Global-warming activists would like this. But so
would skeptics, because they believe the models are exaggerating the
warming forecasts. After all, the averaged UAH/ RSS tropical
troposphere series went up only about 0.08C over the past decade, and
has been going down since 2002. Some solar scientists even expect
pronounced cooling to begin in a decade. If they are right, the T3 tax
will fall below zero within two decades, turning into a subsidy for
carbon emissions.

At this point the global-warming alarmists would leap up to slam the
proposal. But not so fast, Mr. Gore: The tax would only become a carbon
subsidy if all the climate models are wrong, if greenhouse gases are
not warming the atmosphere, and if the sun actually controls the
climate. Alarmists sneeringly denounce such claims as "denialism," so
they can hardly reject the policy on the belief that they are true.

Under
the T3 tax, the regulator gets to call everyone's bluff at once,
without gambling in advance on who is right.

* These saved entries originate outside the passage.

Relaxed structures from a DFT study of these cases:
- AlCl3 adsorbed on a full inhibitor layer of butanethiol (bound by BuSH → C4H9S* + ½ H2; 5.7 per nm²) on bare Ru(0001)
- the reaction [C4H9S]* + AlCl3 → Cl* + [C4H9S]AlCl2 at a full inhibitor layer of butanethiol (bound by BuSH → C4H9S* + ½ H2; 5.7 per nm²) on bare Ru(0001)
- AlCl3 adsorbed on a full inhibitor layer of butanethiol (bound by BuSH → C4H9S* + ½ H2; 5.7 per nm²), less one molecule per cell, on bare Ru(0001)
- the reaction [C4H9S]* + AlCl3 → Cl* + [C4H9S]AlCl2* at a full inhibitor layer of butanethiol (bound by BuSH → C4H9S* + ½ H2; 5.7 per nm²), less one molecule per cell, on bare Ru(0001)

They can include metastable forms and reference structures, such as a clean host or a free molecule. Learned potentials proposed many of the starting structures, and made any amorphous part.

A slab (AlC32Cl3H72Ru100S8), relaxed in r2SCAN+rVV10 with the first 50 atoms held:
216
Lattice="13.485 0 0 -6.7425 11.6784 0 0 0 27.5" pbc="T T F"
Ru 0 1.557 6
Ru 2.697 1.557 6
Ru 5.394 1.557 6
Ru 8.091 1.557 6
Ru 10.788 1.557 6
Ru -1.349 3.893 6
Ru 1.348 3.893 6
Ru 4.045 3.893 6
Ru 6.742 3.893 6
Ru 9.439 3.893 6
Ru -2.697 6.229 6
Ru 0 6.229 6
Ru 2.697 6.229 6
Ru 5.394 6.229 6
Ru 8.091 6.229 6
Ru -4.046 8.564 6
Ru -1.349 8.564 6
Ru 1.348 8.564 6
Ru 4.045 8.564 6
Ru 6.742 8.564 6
Ru -5.394 10.9 6
Ru -2.697 10.9 6
Ru 0 10.9 6
Ru 2.697 10.9 6
Ru 5.394 10.9 6
Ru 1.348 0.779 8.126
Ru 4.045 0.779 8.126
Ru 6.742 0.779 8.126
Ru 9.439 0.779 8.126
Ru 12.136 0.779 8.126
Ru 0 3.114 8.126
Ru 2.697 3.114 8.126
Ru 5.394 3.114 8.126
Ru 8.091 3.114 8.126
Ru 10.788 3.114 8.126
Ru -1.349 5.45 8.126
Ru 1.348 5.45 8.126
Ru 4.045 5.45 8.126
Ru 6.742 5.45 8.126
Ru 9.439 5.45 8.126
Ru -2.697 7.786 8.126
Ru 0 7.786 8.126
Ru 2.697 7.786 8.126
Ru 5.394 7.786 8.126
Ru 8.091 7.786 8.126
Ru -4.046 10.121 8.126
Ru -1.349 10.121 8.126
Ru 1.348 10.121 8.126
Ru 4.045 10.121 8.126
Ru 6.742 10.121 8.126
Ru 5.393 1.55 10.237
Ru 2.692 1.558 10.233
Ru 8.095 1.56 10.221
Ru 10.787 1.558 10.205
Ru -1.345 3.893 10.236
Ru 9.447 3.884 10.239
Ru 0.008 6.224 10.228
Ru 2.699 6.225 10.241
Ru 5.398 6.244 10.237
Ru 8.079 6.238 10.242
Ru -4.046 8.564 10.238
Ru -1.343 8.557 10.238
Ru 4.05 8.573 10.228
Ru -2.706 10.898 10.242
Ru 0.003 10.906 10.246
Ru -0.003 1.546 10.28
Ru 1.35 3.887 10.256
Ru 4.047 3.892 10.258
Ru 6.741 3.899 10.252
Ru -2.686 6.229 10.258
Ru 1.352 8.564 10.251
Ru 6.731 8.572 10.27
Ru -5.403 10.903 10.284
Ru 2.716 10.894 10.275
Ru 5.378 10.892 10.29
Ru 1.405 0.804 12.348
Ru 4.075 0.781 12.286
Ru 6.772 0.784 12.295
Ru 9.469 0.811 12.286
Ru 12.172 0.8 12.325
Ru 0.011 3.108 12.342
Ru 5.41 3.106 12.306
Ru 8.117 3.143 12.295
Ru 10.834 3.126 12.31
Ru 2.686 3.159 12.316
Ru 4.036 5.428 12.314
Ru 6.742 5.448 12.324
Ru 9.436 5.432 12.298
Ru -1.333 5.484 12.317
Ru 1.367 5.482 12.272
Ru 2.662 7.746 12.305
Ru -2.681 7.766 12.31
Ru -0.001 7.801 12.31
Ru 5.422 7.761 12.321
Ru 8.1 7.793 12.305
Ru -4.042 10.122 12.309
Ru -1.337 10.101 12.303
Ru 1.325 10.111 12.313
Ru 6.742 10.121 12.368
Ru 3.989 10.192 12.577
S 5.428 1.437 14.044
S 3.999 8.365 14.014
S -4.018 8.489 14.037
S -1.419 4.013 14.075
S 7.998 4.621 14.104
S -0.078 9.279 14.126
S 10.354 0.131 14.295
S 3.34 4.328 14.268
Al -0.252 0.528 14.604
Cl 1.969 0.875 14.768
Cl 6.653 10.011 14.959
H 1.11 4.966 15.076
H 8.205 0.676 15.184
H 2.319 6.251 15.281
H 10.259 4.726 15.399
C 2.137 5.179 15.39
H 6.856 3.094 15.519
H -1.458 7.95 15.542
H 1.848 10.668 15.537
C 8.978 0.007 15.568
H 0.229 7.414 15.614
H -2.132 11.492 15.563
C 5.223 0.703 15.729
C 7.624 3.837 15.741
C -2.364 4.106 15.655
C -0.425 8.288 15.669
H 10.797 3.078 15.826
H 8.088 7.701 15.792
C -4.343 7.986 15.785
C 3.818 8.669 15.831
H -3.736 7.088 15.942
H 4.069 9.723 15.947
H 6.224 0.394 16.034
H 8.543 3.32 16.028
H 2.755 8.523 16.035
H 5.672 7.655 16.173
H 3.601 1.942 16.377
H 6.197 5.237 16.502
H -4.583 9.986 16.515
Cl -0.696 1.315 16.592
C 4.588 1.644 16.73
H -1.304 5.676 16.668
C 4.724 7.812 16.697
H 5.171 2.566 16.81
C -1.602 4.637 16.845
C 2.398 4.705 16.814
C 7.174 4.833 16.789
H 7.867 5.682 16.817
C -4.063 9.069 16.806
H -2.994 9.305 16.828
C 9.468 0.429 16.939
H 10.011 1.376 16.864
H 2.035 3.677 16.929
H 4.283 6.822 16.853
C -0.214 9.093 16.934
H -0.763 10.038 16.867
H -0.694 4.045 16.985
H 3.482 4.669 16.988
H 0.845 9.36 17.022
H 3.461 11.39 17.32
H 7.656 1.382 17.583
H 0.665 5.594 17.695
H 2.059 6.648 17.656
C 1.745 5.614 17.844
H 5.478 9.469 17.825
C 8.326 0.59 17.938
H 10.135 5.188 17.982
C 4.995 8.507 18.035
H 0.982 11.356 17.972
H -2.746 11.668 17.958
C 4.467 0.969 18.094
C -2.474 4.536 18.097
H -1.705 8.093 18.125
H 7.879 8.358 18.102
H 6.451 3.334 18.171
H 10.626 3.512 18.16
C 7.105 4.211 18.184
C -0.643 8.353 18.197
C -4.545 8.62 18.183
H -0.101 7.408 18.262
H 2.994 9.313 18.358
H 5.468 0.777 18.499
H 8.099 3.843 18.462
H -4.025 7.698 18.475
H 5.717 7.914 18.604
H 2.63 1.924 18.71
C 3.752 8.73 18.89
H 5.604 5.556 18.976
H -4.876 10.606 18.978
C 3.65 1.791 19.078
H 4.084 2.785 19.218
C 6.606 5.198 19.229
H 3.297 7.781 19.182
C 8.819 0.924 19.339
H 9.42 1.837 19.339
C 2.066 5.231 19.281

If the tax goes up, it
ought to have. If it doesn't go up, it shouldn't have. Either way we
get a sensible outcome.

I think many skeptics would jump at such a proposal (as long as there is some control on AGW supporters "restating" and "correcting" the satellite readings -- there is nothing AGW scientists are better at than "correcting" historical numbers that don't fit their story line).  One reason is that we skeptics know one of the AGW dirty little secrets:   In fact, against all predictions of the theory, the troposphere has been warming less than the surface.  Also, while I get conflicting inputs on whether the tropics or the northern latitudes should warm more, but if McKitrick is correct, the fact that the tropics have been warming less than higher norther latitudes (but more than southern latitudes) is also an inconsistency.  In case you don't keep a full set of tropospheric temperature histories sitting on your desk, here are several from Global Warming at a Glance.

Warming for the lower troposphere in the tropics, note the 0.2C anomaly (click any image for larger version):

Uahmsutrop

Here is the lower troposphere for the Northern Hemisphere above the tropics which is warming more than the tropics, with a 0.3 degree anomaly

Uahmsunextm

And here is a comparison of Global lower troposphere temperatures (in blue) vs. one compilation  by the GIS of measured surface temperatures in red.  Note the divergence, which is exactly opposite of what AGW theory says has to happen, given the surface temps have a 0.5 to 0.6 degree anomaly  Note that this may be because of some serious biases to ground based temperature measurement, but then that would mean that global warming is over-stated.